Perturbations of Noise: The origins of Isothermal Flows

TL;DR

This paper investigates the origins of isothermal flows by analyzing environmental recoil effects in Brownian motion, using a PDE system based on Hamilton-Jacobi and Fokker-Planck equations to describe diffusion processes.

Contribution

It introduces a novel theoretical framework linking recoil effects to isothermal Brownian motion through a PDE system involving Hamilton-Jacobi and continuity equations.

Findings

Recoil effects can significantly influence Brownian motion behavior.

The PDE framework predicts anomalous and non-dispersive diffusion processes.

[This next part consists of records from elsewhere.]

Surrogate-model predictions

formula; functional; remark; work of separation [J/m²]
hexagonal BeO(0001)B on top of monoclinic Te2O5(001); ML-r²SCAN+rVV10; -; 1.34
orthorhombic LaScO3(001) on top of tetragonal Pb2ZrTiO6(100) [perovskite (110)]; ML-r²SCAN+rVV10; -; 3.11
cubic ThRh3(111) on top of cubic GaAs(110); ML-r²SCAN+rVV10; this method failed a lab check: work of separation; 2.43
cubic Pt(111) on top of orthorhombic NiSi(111); ML-r²SCAN+rVV10; -; 4.57
P-6m2 NbN(10-10) on P-3m1 Ag2F(10-10); ML-r²SCAN+rVV10; -; 1.55
Cu(001) coating on B-ended CuAl2-structured Ta2B(001); ML-r²SCAN+rVV10; this method has passed no lab check, and failed one on pairs that react; 3.86
orthorhombic Nb2B3(111) on top of trigonal CaI2(0001); ML-r²SCAN+rVV10; this method failed a lab check: work of separation; 0.38
rhombohedral NaHoS2(0001) on top of trigonal Ge2As2Te5(0001); ML-r²SCAN+rVV10; -; 0.32
monoclinic NbAs2(001) on top of orthorhombic SrSn(001); ML-r²SCAN+rVV10; -; 1.8
orthorhombic In4Se3(010) on top of orthorhombic BaPbO3(001); ML-r²SCAN+rVV10; -; 0.8
hexagonal Tb(10-10) on top of rhombohedral RbLuS2(10-14); ML-r²SCAN+rVV10; this method failed a lab check: work of separation; 1.09
hexagonal BaAgSb(0001) on top of orthorhombic RuGa2(001); ML-r²SCAN+rVV10; -; 0.97
Pm-3m BaMoO3(111) on Im-3m Na(100); ML-r²SCAN+rVV10; -; 0.92
trigonal Sc2C(01-11) on top of orthorhombic LiC(101); ML-r²SCAN+rVV10; this method failed a lab check: work of separation; 1.46
cubic CaSe(100) on top of tetragonal AgGaS2(101); ML-r²SCAN+rVV10; -; 0.53
tetragonal In(101) on top of tetragonal BaAl2Te4(100); ML-r²SCAN+rVV10; this method failed a lab check: work of separation; 0.26
Sr(111) coating on ilmenite-structured MgTiO3(10−14); ML-r²SCAN+rVV10; this method failed a lab check: a work of adhesion's change between two substrates; 1.12
TiN(001) on MoSi-ended Mo3Si(001) (A15 structure); ML-r²SCAN+rVV10; this method has passed no lab check, and failed one on pairs that react; 2.25
monoclinic Pt6Si5(001) on top of tetragonal PdSe(100); ML-r²SCAN+rVV10; this method failed a lab check: work of separation; 2.02
trigonal GeO2(10-10) on top of cubic GaAs(110); ML-r²SCAN+rVV10; -; 1.63
cubic Sr3SnO(110) on top of orthorhombic Ti2Se(100); ML-r²SCAN+rVV10; -; 1.16
rhombohedral ZnGeO3(0001) on top of cubic ZnTe(111)A; ML-r²SCAN+rVV10; -; 0.68
TiAl(101) coating on C(0001) (graphite type); ML-r²SCAN+rVV10; this method failed its lab check; 0.51
tetragonal Mn3Ga(001) on top of orthorhombic Ni2Si(001); ML-r²SCAN+rVV10; -; 3.92
monoclinic TaSb2(20-1) on top of tetragonal CaGeN2(110); ML-r²SCAN+rVV10; this method failed a lab check: work of separation; 1.08
cubic LaPd3(100) on top of hexagonal ThNi2(10-11); ML-r²SCAN+rVV10; -; 3.44
P63/m Ba4Ta2O9(0001) on P-3m1 HfS2(0001); ML-r²SCAN+rVV10; -; 0.3
orthorhombic SrNbO3(010) on top of trigonal Ge3N4(10-10); ML-r²SCAN+rVV10; this method failed a lab check: work of separation; 2.66
hexagonal YB2(10-11) on top of monoclinic LaNbO4(110); ML-r²SCAN+rVV10; this method failed a lab check: work of separation; 1.63
P-3m1 HfTe2(0001) on P42/mnm NiF2(110); ML-r²SCAN+rVV10; this method failed a lab check: work of separation; 0.33
trigonal Ti6O(0001) on top of SiO2(101) (P41212); ML-r²SCAN+rVV10; this method failed a lab check: work of separation; 3.35
orthorhombic V2C(010) on top of cubic MgCu2(110); ML-r²SCAN+rVV10; -; 3.52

Surrogate-model predictions

At the ML-DFT-HSE06 level, the K_Hf-Sn_Hf associate in baddeleyite-type hafnium(IV) oxide shows a binding energy E_b (positive if bound) for neutral defects of 0.58 eV.
According to estimated DFT-r2SCAN, migration of the Fe_Si–V_Si pair in 4H-carborundum (2- charge state) has a migration barrier of 3.6 eV.
At the estimated DFT-HSE06 level, the F_Sb-W_Ga associate in zinc-blende gallium(III) antimonide in F-43m, No. 216 shows a binding energy E_b (positive if bound) for F_Sb′ + W_Ga^× -> (F_Sb–W_Ga)′ of 1.17 eV.
At the ML-predicted DFT-HSE06 level, the Na_Zr-W_Zr associate in monoclinic zirconium(IV) oxide (remark: shallow levels aren't counted) shows a (2-/3-) defect level above the top of the valence band of 4.22 eV.
At the ML-estimated DFT-HSE06 level, the As_O-B_Ge associate in rutile germanium(IV) oxide (remark: shallow levels aren't counted) shows a (-/2-) defect level above the top of the valence band of 3.06 eV.
At the surrogate DFT-HSE06 level, the Ge_B-Cr_i associate in cubic boron monoarsenide shows a binding energy E_b (positive if bound) for n-type limit, E_F = E_c of 0.13 eV.
According to ML-predicted DFT-HSE06, the Fe_Ga-Ge_In associate in InGaZnO4 (indium gallium zinc oxide) in P2/m, No. 10 (an ordered alloy) (remark: shallow levels aren't counted) has a (2+/+) defect level above the top of the valence band of 0.07 eV.
According to ML-DFT-HSE06, Sn on Mo's site next to Zr on Mo's site in 2H-MoS2 in P63/mmc has a binding energy E_b (positive if bound) for Sn_Mo′ + Zr_Mo′′ -> (Sn_Mo–Zr_Mo)′′′ of -0.69 eV.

Estimated by a model fitted to DFT

surrogate r2SCAN+rVV10 run on Ta₂C (011̄1) (P3̄m1) on top of Pt (100) (Fm3̄m) finished: interfacial work of separation = 5.08 J/m^2
surrogate r2SCAN+rVV10 run on CoGa₃ (111) (P4₂/mnm) on top of TaB₂ (101̄1) (P6/mmm) finished: interfacial work of separation = 2.16 J/m^2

Surrogate-model predictions

## rhombohedral AlF3(10-14)/trigonal GaAsO4(01-12) junction
estimated r2SCAN+rVV10 results
work of separation: 1.31 J/m²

These calculated values have been blurred a little, so none is exact

With approximate hybrid DFT (HSE06), we obtain for the S–vacancy complex (S_C–V_Si) in 4H-silicon carbide (remark: S_C–v_Si can rearrange into a lower defect; v_Si can rearrange into a lower defect) a complex binding energy (positive if bound) for (S_C–V_Si)⁰ formed from S_C⁺² + V_Si⁻² of 4.57 eV.
Calculations on the Mg–Mg complex (Mg_Hf–Mg_Hf) in monoclinic ordered Hf₀.₅Zr₀.₅O₂ in Pc (chemically ordered alloy) with approximate hybrid DFT (HSE06) (remark: Mg_Hf–Mg_Hf(-4) can rearrange into a lower defect; Mg_Hf–Mg_Hf(-4) may not be converged) yield a complex binding energy (positive if bound) for Fermi energy at mid-gap of -0.98 eV.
These calculated values have been blurred a little, so none is exact

approximate HSE06 gives the complex formed by the F interstitial and a Mg atom occupying a Si lattice site in 4H-silicon carbide [P63mc, No. 186] a binding energy (positive if they attract) (Fermi level at the valence band's top) of 1.71 eV.
approximate HSE06 predicts that the complex formed by a Sc atom occupying a Ga lattice site and a Li atom occupying a Ga lattice site in gallium nitride has a binding energy (positive if they attract) (Li_Ga(+1) + Sc_Ga(0) → Li_Ga–Sc_Ga(+1)) of 0.01 eV.
approximate HSE06 gives the complex formed by a N atom occupying an O lattice site and a N atom occupying an O lattice site in HZO [Pc, No. 7] (compositionally ordered alloy) a binding energy (positive if they attract) (between neutral defects) of 1.84 eV.
approximate HSE06 predicts that La on Al's site next to Si on Al's site in alpha-Al2O3 [R-3c] has a binding energy (positive if they attract) (Fermi level at the valence band's top) of 0.04 eV.
approximate r2SCAN gives migration of the Zn interstitial in cuprite copper(I) oxide (q=0) a migration barrier (in all three dimensions) of 0.76 eV.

Estimates for ideal, clean interfaces

| Crystal | Functional | Work of separation [J/m²] |
|---|---|---|
| Pm-3m ZrRu(111) on Cmcm NiB(111) | ML-predicted r2SCAN+rVV10 | 4.29 |
| LiZn(111) (Fd-3m) with a NbN(100) (Fm-3m) overlayer | ML-predicted r2SCAN+rVV10 | 1.46 |
| MoC(10-10) (P-6m2) with a Ni3Si(110) (Pm-3m) overlayer | ML-predicted r2SCAN+rVV10 | 4.83 |
| Ru5Si3(010) (Pbam) with a MgAu(111) (Pm-3m) overlayer | ML-predicted r2SCAN+rVV10 | 2.94 |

Estimated by a model fitted to DFT

compound & method & remark & ideal work of separation (W$_{sep}$) [J/m²] \\
\hline
Pt$_2$Si(100) (I4/mmm)/Fe$_3$O$_4$(100) (Fd$\bar{3}$m) junction & ML-estimated r2SCAN+rVV10 & - & 1.9 \\
YOF(0001) (R$\bar{3}$m)/GeSb$_2$Te$_4$(0001) (R$\bar{3}$m) junction & ML-estimated r2SCAN+rVV10 & - & 0.2 \\
Pna21 BiInO3(010) on Pnma SrHfO3(001) & ML-estimated r2SCAN+rVV10 & - & 2.6 \\
P63/mmc Pt2B(0001) on Fm-3m Au(110) & ML-estimated r2SCAN+rVV10 & - & 2.9 \\
Pm-3m PdCu3(100) on P4/mbm Hf3Si2(100) & ML-estimated r2SCAN+rVV10 & - & 4.1 \\
Y$_2$BiO$_2$(101) (I4/mmm)/PdGe(011) (Pnma) junction & ML-estimated r2SCAN+rVV10 & - & 1.2 \\
Pt$_2$Si$_3$(0001) (P6$_3$/mmc)/Ag$_2$SO$_4$(111) (Fddd) junction & ML-estimated r2SCAN+rVV10 & this method failed a lab check: work of separation & 1.5 \\
Mg(10$\bar{1}$0) (P6$_3$/mmc)/MgTiO$_3$(01$\bar{1}$2) (R$\bar{3}$) junction & ML-estimated r2SCAN+rVV10 & this method failed a lab check: work of separation & 1.1 \\
NdTe(100) (Fm$\bar{3}$m)/Ba$_2$PdF$_6$(100) (Cmce) junction & ML-estimated r2SCAN+rVV10 & this method failed a lab check: work of separation & 1.5 \\
V$_5$Si$_3$(110) (I4/mcm)/NaF(100) (Fm$\bar{3}$m) junction & ML-estimated r2SCAN+rVV10 & this method failed a lab check: work of separation & 1 \\
I4/mmm WSi2(001) on Pm-3m LaPb3(100) & ML-estimated r2SCAN+rVV10 & - & 2.2 \\
Hf(10$\bar{1}$0) (P6$_3$/mmc)/Mg$_3$Sb$_2$(01$\bar{1}$1) (P$\bar{3}$m1) junction & ML-estimated r2SCAN+rVV10 & this method failed a lab check: work of separation & 1.9 \\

This document contains no calculations or measurements, only machine-learned estimates of what each named method would give. Some random noise has been added.

Question: For Bi on Si's site next to Re on Si's site in diamond cubic Si (Fd-3m), what is the E_b (neutral pair from neutral constituents, isolated defects minus complex) in ML-HSE06? Answer: about 0.8 eV.
For a Cr_i-C_Si pair in Si-I, ML-HSE06 gives the binding energy (neutral defects, isolated defects minus complex) as 0.0 eV.
We report the ML-HSE06 full dissociation energy (cost of separating the cluster into a vacancy and individual dopants, all neutral) for the SNV complex in Ge as 4.1 eV.
We report the ML-HSE06 pair binding energy for neutral defects (energy released on pairing) for the Cu_Ge–Bi_Si pair in zinc-blende SiGe (ordered arrangement of the alloy atoms) as 1.6 eV.
As for a Fe-vacancy complex (VGe–FeGe) in Ge, the complex binding energy for neutral defects (energy cost of separating the pair) with ML-HSE06 comes out at 1.7 eV.
In this work, the Eb (positive means attraction) for neutral defects for interstitial Co next to interstitial Nb in zinc-blende SiGe (F-43m, an ordered alloy) at the ML-HSE06 level is 1.4 eV.
Within the ML-HSE06 approximation, the total neutral-cluster binding energy for the Zn2SV complex in diamond-cubic Ge (No. 227) takes the value 4.1 eV.
The ML-HSE06 result for the Eb (> 0 is attractive) for neutral defects of the complex formed by silicon-site fluorine and silicon-site vanadium in zinc-blende Si0.5Ge0.5 (ordered alloy structure) is about 0.5 eV.
For the binding energy (positive if they attract) (between neutral defects) of the Ga–Ru complex (Ga_Ge–Ru_Si) in zinc-blende SiGe (atomically ordered alloy), ML-HSE06 yields about 0.3 eV.
Based on ML-HSE06, the binding energy E_b for neutral pair from neutral constituents (> 0 is attractive) for the C_Si-Cr_Si complex in diamond cubic Si (Fd-3m, cubic) is estimated at about 0.6 eV.
Note that the ML-HSE06 total vacancy-dopant binding energy for the vacancy-centred AsSV cluster in diamond cubic Si (remark: all defects neutral) is 4.6 eV.
For a system consisting of a Mn–Sb defect pair (MnSi–SbSi) in diamond cubic elemental silicon (Fd3̄m), the ML-HSE06 complex binding energy for neutral defects (isolated defects minus complex) is 1.7 eV.
Neither calculated nor measured, every value below is a machine-learned model's estimate of what the named method would find. Some random noise has been added.

Turning to a single S atom replacing Si at the buried interface of amorphous Zr0.9Y0.1O1.95-covered Si(001) (remark: an idealized interface; a learned potential made the glass), the ML-estimated r2SCAN segregation energy (dopant energy at the best interface site minus that inside the semiconductor) amounts to about -1.1 eV.
The ML-estimated r2SCAN value of the dopant segregation energy for the W5Si3/Si(111) interface with one Zn atom in an interstitial position (remark: an idealized interface) is about -2.09 eV.
With ML-estimated r2SCAN, the bulk-to-interface segregation energy for an interface between Ti5Ge3 (Mn5Si3 type) and SiGe(110) containing the Te-on-Si substitution (remark: an idealized interface) is -2.1 eV.
The entry for one Ru atom in an interstitial position at the Si(001) face beneath a layer of amorphous Y2O3 (remark: an idealized interface; a learned potential made the glass) records the ML-estimated r2SCAN minimum segregation energy (interface minus semiconductor interior, at the most favourable site) as about -0.35 eV.
For a system consisting of the Ru_i defect at the interface of Au2Ga on Si(110) (remark: an idealized interface), the ML-estimated r2SCAN segregation energy (final minus initial energy as the dopant leaves the semiconductor interior for the best interface site) is about -1.2 eV.
Using ML-estimated r2SCAN, we find that the best-site segregation energy for the S_i defect at the junction of VIr3 (relaxed from COD 1538096) and SiGe(110) (remark: an idealized interface) is -2.08 eV.
The table lists the ML-estimated r2SCAN segregation energy (final minus initial energy as the dopant leaves the semiconductor interior for the best interface site) for the B interstitial at the interface of Lu3Si5 on Ge(111) (remark: an idealized interface) as about -3.62 eV.
Our ML-estimated r2SCAN estimate of the bulk-to-interface segregation energy for an interface between HfAl3 and Ge(110) containing a single Ta interstitial (remark: an idealized interface) is about -2.6 eV.
The predicted segregation energy (best interface site versus semiconductor bulk, negative values favour pile-up) for one Mg atom in place of a host Si atom placed at the Nb3Rh-on-Si(110) interface (remark: an idealized interface), using ML-estimated r2SCAN, is about -3.60 eV.
The ML-estimated r2SCAN result for the interfacial segregation energy of Pt at an interstitial site at the boundary between Ge(110) and a film of CaSi (CrB type) (remark: an idealized interface) is -1.5 eV.

Estimated by a model fitted to DFT

Fm-3m TaC(100) on P-6m2 TaN(10-10) by estimated r²SCAN+rVV10 -> ideal work of separation (W_sep) 1.47 J m⁻²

A new connection between local heat flows and ensemble dynamics is established.

Abstract

We make a detailed analysis of both phenomenological and analytic background for the "Brownian recoil principle" hypothesis (Phys. Rev. A 46, (1992), 4634). A corresponding theory of the isothermal Brownian motion of particle ensembles (Smoluchowski diffusion process approximation), gives account of the environmental recoil effects due to locally induced tiny heat flows. By means of local expectation values we elevate the individually negligible phenomena to a non-negligible (accumulated) recoil effect on the ensemble average. The main technical input is a consequent exploitation of the Hamilton-Jacobi equation as a natural substitute for the local momentum conservation law. Together with the continuity equation (alternatively, Fokker-Planck), it forms a closed system of partial differential equations which uniquely determines an associated Markovian diffusion process. The third Newton law in the mean is utilised to generate diffusion-type processes which are either anomalous (enhanced), or generically non-dispersive.